Harvick dominated throughout most the day, leading a total of 142 laps. Holding off charges from Carl Edwards and Martin Truex Jr., Harvick led much of the first half of the race. He got slightly off pit sequence when he gave up the lead to pit because of a vibration on lap 106.

Johnson and Truex both led laps before Harvick retook the lead with 64 laps remaining.

Then Johnson and Edwards both pitted under green just before a yellow flag for debris with 45 laps to go. After everyone else stopped under caution, they restarted on the front row.

Meanwhile, Harvick restarted sixth on tires just a few laps newer. He got up to fourth on the restart and retook the lead with 34 laps to go.

Tires were an issue for several drivers throughout the race. The most dramatic tire-related problem came on lap 48 when Larson slammed head-on into an inside retaining wall. He was not injured.

While most of the six cautions were tire-related, at least one was not. Danica Patrick spun and hit the wall after contact with Kasey Kahne with 80 laps remaining. Kahne’s spotter and crew chief were called to the NASCAR trailer after the race as a result.

Joey Logano and Ricky Stenhouse Jr. rounded out the top five. Chase Elliott, Edwards, AJ Allmendinger, Brad Keselowski and Jamie McMurray finished sixth through 10th, respectively.

NOTES: Brad Keselowski won the 2015 Auto Club 400. … Kyle Busch won at Auto Club Speedway in 2013 and 2014 before missing last year’s race. … Jimmie Johnson is the winningest driver at ACS with five. … Pole sitter Austin Dillon won the NASCAR Xfinity Series race at ACS on Saturday, but he came in 24th place Sunday.
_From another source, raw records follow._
These calculated values have been blurred a little, so none is exact

| formula | space group | case | method | remark | result |
|---|---|---|---|---|---|
| ZrSiO4 | I41/amd | Pd migration by the interstitial mechanism, zircon-type, charge 0 | approximate r2SCAN | - | energy barrier for diffusion (excluding formation) (along [0 0 1]) 0 eV |
| Al2O3 | R-3c | Mo migration by the interstitial mechanism, corundum, charge +2, unpaired electrons: 2 | approximate r2SCAN | 1 of the search's elastic bands or relaxations gave no result, which could hide a lower path | migration barrier (along [0 0 1]) 3.75 eV |
| C | - | Zn atom at an interstitial site in the +2 charge state, diamond-cubic | approximate HSE06 | - | energy barrier for diffusion (excluding formation) (in all three dimensions) 0.88 eV |
| HfO2 | - | Si interstitial carrying total charge +4, polar orthorhombic | approximate r2SCAN | - | hopping barrier for long-range diffusion (along [0 0 1]) 1.79 eV |
| SiC | P63mc | interstitial Au diffusion, 4H, charge -1 | approximate r2SCAN | - | energy barrier for diffusion (excluding formation) (within the (0 0 1) plane) 1.84 eV |
| ZnSe | F-43m | Cl migration by the vacancy mechanism, zinc-blende, on Se's site, paired with a vacancy of Se, charge +3 | approximate r2SCAN | The guest and the vacancy have formal charges of one sign, so they may repel, and be kept together only by the definition | energy barrier for diffusion (excluding formation) (in all three dimensions) 1.44 eV |
| BeO | P63mc | mobile interstitial B with charge -1, wurtzite | approximate r2SCAN | - | migration barrier (within the (0 0 1) plane) 0.71 eV |
| W | Im-3m | Si on the W site paired with a W vacancy, bcc | approximate r2SCAN | - | activation energy for migration (in all three dimensions) 2.07 eV |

Surrogate-model predictions

[ML-HSE06] monoclinic HfO2 (P21/c), O_i-V_Hf complex (remark: shallow levels aren't counted): E(4−/6−) - E_VBM = 3.42 eV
Estimates only: a machine-learned model predicted what each named method would give, and no value below is a calculation or measurement. Some random noise has been added.

We consider an overlayer of Sn(100) on HfN(001) with nitrogen at an areal density of 8.9 nm^-2 at the buried interface (remark: this method has passed no lab check, and failed one on pairs that react), for which the estimated r²SCAN+rVV10 impurity-modified work of separation is about 1.9 J/m².
The estimated r²SCAN interfacial work of separation for the Pt(001)/Si2N2O(110) junction incorporating chlorine at a coverage of 0.54 ML (remark: not checked against measurements) is about 0.25 J/m².
For CuPd(110)/Sr-terminated SrVO3(001) with hydrogen at 11.0 atoms per nm² between film and substrate (remark: this method has passed no lab check, and failed one on pairs that react), the estimated r²SCAN+rVV10 relaxed interfacial work of separation is 1.32 J/m².
Going by estimated r²SCAN, the work of separation after relaxation for an interface holding aluminum at 8.6 atoms per nm² between Ag(111) and IrO2(110) (remark: not checked against measurements) should be about 1.9 J/m².
Estimated r²SCAN | TaN-terminated ε-TaN-type TaN(11-21) coated with Sb(0001), with a sheet density of 7.9e14 manganese atoms per cm² at the boundary (remark: not checked against measurements) | work of separation (relaxed, with the impurity staying on whichever surface gives the lower energy) | 2.8 J/m²
Going by estimated HSE, the total binding energy for the dopant-decorated vacancy Se3V in silicon (remark: all defects neutral) should be 7.9 eV.
The value we adopt for the estimated HSE complex binding energy (isolated defects minus complex) for neutral pair from neutral constituents of a pair made of interstitial scandium and interstitial boron in wurtzite gallium mononitride is about 1.0 eV.
In this work, the binding energy (neutral defects, energy cost of separating the pair) for a vacancy of F next to interstitial Ti in CaF2 (Fm-3m) at the estimated HSE level is 0.6 eV.
These calculated values have been blurred a little, so none is exact

We ran approximate HSE06 on a complex of substitutional lanthanum on the aluminum sublattice and zinc in place of one aluminum atom in alpha-Al2O3 [R-3c] (remark: the host may rearrange around La_Al–Zn_Al(+2)) and found that its location of ε(+2/+1) above the valence band edge is 0.18 eV.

Machine-learning estimates, not calculations

| formula | system | method | fixed-charge binding energy (q = +2) [eV] |
|---|---|---|---|
| 4H-SiC | S_C-S_C pair | ML-HSE06 | 0.28 |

Estimates for ideal, clean interfaces

surrogate r2SCAN+rVV10 predicts that the Zr$_5$Al$_3$C(0001)/Bi$_2$Se$_3$(0001) interface (remark: this method failed a lab check: work of separation) has a work of separation W$_{sep}$ of 2.39 J/m².
surrogate r2SCAN+rVV10 gives the ZrC(100)/Pt$_2$Si(100) interface a work of separation W$_{sep}$ of 2.69 J/m².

Kyle Busch dominated much of the Xfinity race, leading 133 of 150 laps before finishing second. … Although Dillon won the pole starting spot on Friday, Denny Hamlin set a track record with a 188.511 mph lap in the second of three rounds of qualifying.

Dillon captures Xfinity race

FONTANA, Calif. — Seconds after crossing the finish line .715 seconds ahead of runner-up Kyle Busch, Austin Dillon summed up Saturday’s TreatMyClot.com 300 by Janssen in one short sentence.
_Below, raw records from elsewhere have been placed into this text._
Surrogate-model predictions

formula & method & remark & result \\
\hline
cubic YbIn(110) covered by tetragonal TiAl(101) & surrogate r²SCAN+rVV10 & - & separation work 2.36 J/m^2 \\
cubic ZnTe(100) covered by cubic Ca$_4$Al$_6$O$_{13}$(100) & surrogate r²SCAN+rVV10 & - & separation work 0.74 J/m^2 \\
cubic GaN(110) covered by TaN(10-11) [P-62m] & surrogate r²SCAN+rVV10 & this method failed a lab check: work of separation & separation work 2 J/m^2 \\
rhombohedral Pt$_3$Te$_4$(0001) covered by tetragonal MoO$_2$(001) & surrogate r²SCAN+rVV10 & - & separation work 0.94 J/m^2 \\
cubic CsBr(110) covered by cubic Ti$_2$C(111) & surrogate r²SCAN+rVV10 & this method failed a lab check: work of separation & separation work 0.71 J/m^2 \\
tetragonal InGaSb$_2$(001) [zincblende (100)] covered by cubic ThSe(100) & surrogate r²SCAN+rVV10 & this method failed a lab check: work of separation & separation work 1.23 J/m^2 \\
film of Ta(110) on Si-terminated A15-type V$_3$Si(111) & surrogate r²SCAN+rVV10 & this method has passed no lab check, and failed one on pairs that react & ideal work of separation (W$_{sep}$) 4.66 J/m^2 \\
TiO$_2$(101) [I4$_1$/amd] covered by cubic TmIn$_3$(110) & surrogate r²SCAN+rVV10 & this method failed a lab check: work of separation & separation work 1.4 J/m^2 \\
monoclinic Pd$_7$Se$_2$(001) covered by trigonal Sb$_2$Te(0001) & surrogate r²SCAN+rVV10 & - & separation work 1.55 J/m^2 \\
cubic ThRh$_3$(111) covered by cubic Pd$_3$Sn(111) & surrogate r²SCAN+rVV10 & - & separation work 3.68 J/m^2 \\
cubic LaSb(100) covered by trigonal Sc$_2$C(01-11) & surrogate r²SCAN+rVV10 & - & separation work 1.4 J/m^2 \\
P2/c InNbO4(010) on P4/nmm LaCuOSe(101) & surrogate r²SCAN+rVV10 & - & separation work 0.76 J/m^2 \\
film of Ga(010) on orthorhombic perovskite-type NaTaO$_3$(010) & surrogate r²SCAN+rVV10 & this method failed a lab check: a work of adhesion's change between two substrates & ideal work of separation (W$_{sep}$) 0.54 J/m^2 \\
rhombohedral Al$_6$Ge$_5$(11-20) covered by trigonal MgBr$_2$(0001) & surrogate r²SCAN+rVV10 & - & separation work 0.18 J/m^2 \\
cubic LiI(111) covered by orthorhombic BaSiO$_3$(001) & surrogate r²SCAN+rVV10 & - & separation work 0.71 J/m^2 \\
hexagonal Sc$_2$O$_2$S(0001) covered by cubic NdCd(111) & surrogate r²SCAN+rVV10 & this method failed a lab check: work of separation & separation work 1.04 J/m^2 \\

“I’d rather be lucky than good,” Dillon chortled on his team radio after ending evading Busch’s last-ditch attempt to pinch the winning No. 2 Chevrolet into the outside wall at Auto Club Speedway.

And that was just the final stanza of a crazy final lap that saw: 1) Busch slow to a crawl, short on fuel; 2) Daniel Suarez take the lead from his Joe Gibbs racing teammate on the backstretch, only to run out of fuel; 3) Busch regain the lead despite cutting a left front tire on his final lap; and 4) Dillon come from a half-lap down to pass Busch as the drivers approached the finish line.
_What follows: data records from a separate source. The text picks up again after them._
Machine-learning estimates, not calculations

- scheelite-type ZrGeO4 (001) grown on cubic K2PtCl6 (100): ML-predicted r2SCAN+rVV10 interface separation energy 0.26 J m-2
These calculated values have been blurred a little, so none is exact.

What does approximate r²SCAN give for the 3D migration barrier of vacancy-mediated chlorine diffusion on the oxygen sublattice in ZrSiO4 (No. 141, zircon-type, q=+1) (remark: At the highest saddle the closed shell isn't the lowest electronic state)? 4.2 eV.
For reference, the approximate HSE migration barrier in the (0 0 1) plane for platinum interstitial migration in MoS2 (No. 194, bulk 2H, q=0) (remark: r2SCAN's barrier changed by -0.10 eV from the smaller supercell to the larger, so it may not be converged in the cell's size) is 1.20 eV.
The table lists the approximate HSE migration barrier in the (1 0 0) plane for zinc interstitial migration in ZrO2 (No. 14, monoclinic, q=+2) as 2.0 eV.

Dillon led only one lap, but it was the lap that counted.

Busch, on the other hand, led 133 of the 150 laps and appeared destined to tie Sam Ard’s record of four victories in a row.

In fact, Joe Gibbs Racing seemed headed for its third straight 1-2-3 finish before Erik Jones ran out of fuel on the next-to-last lap, Daniel Suarez emptied his tank a lap later, and Busch cut his tire after taking the white flag.

The victory was Dillon’s first of the season, first at the two-mile track and seventh of his career.

Darrell Wallace Jr. finished third, and Suarez limped across the finish line in fourth place, maintaining a 10-point lead over fifth-place finisher Elliott Sadler in the series standings.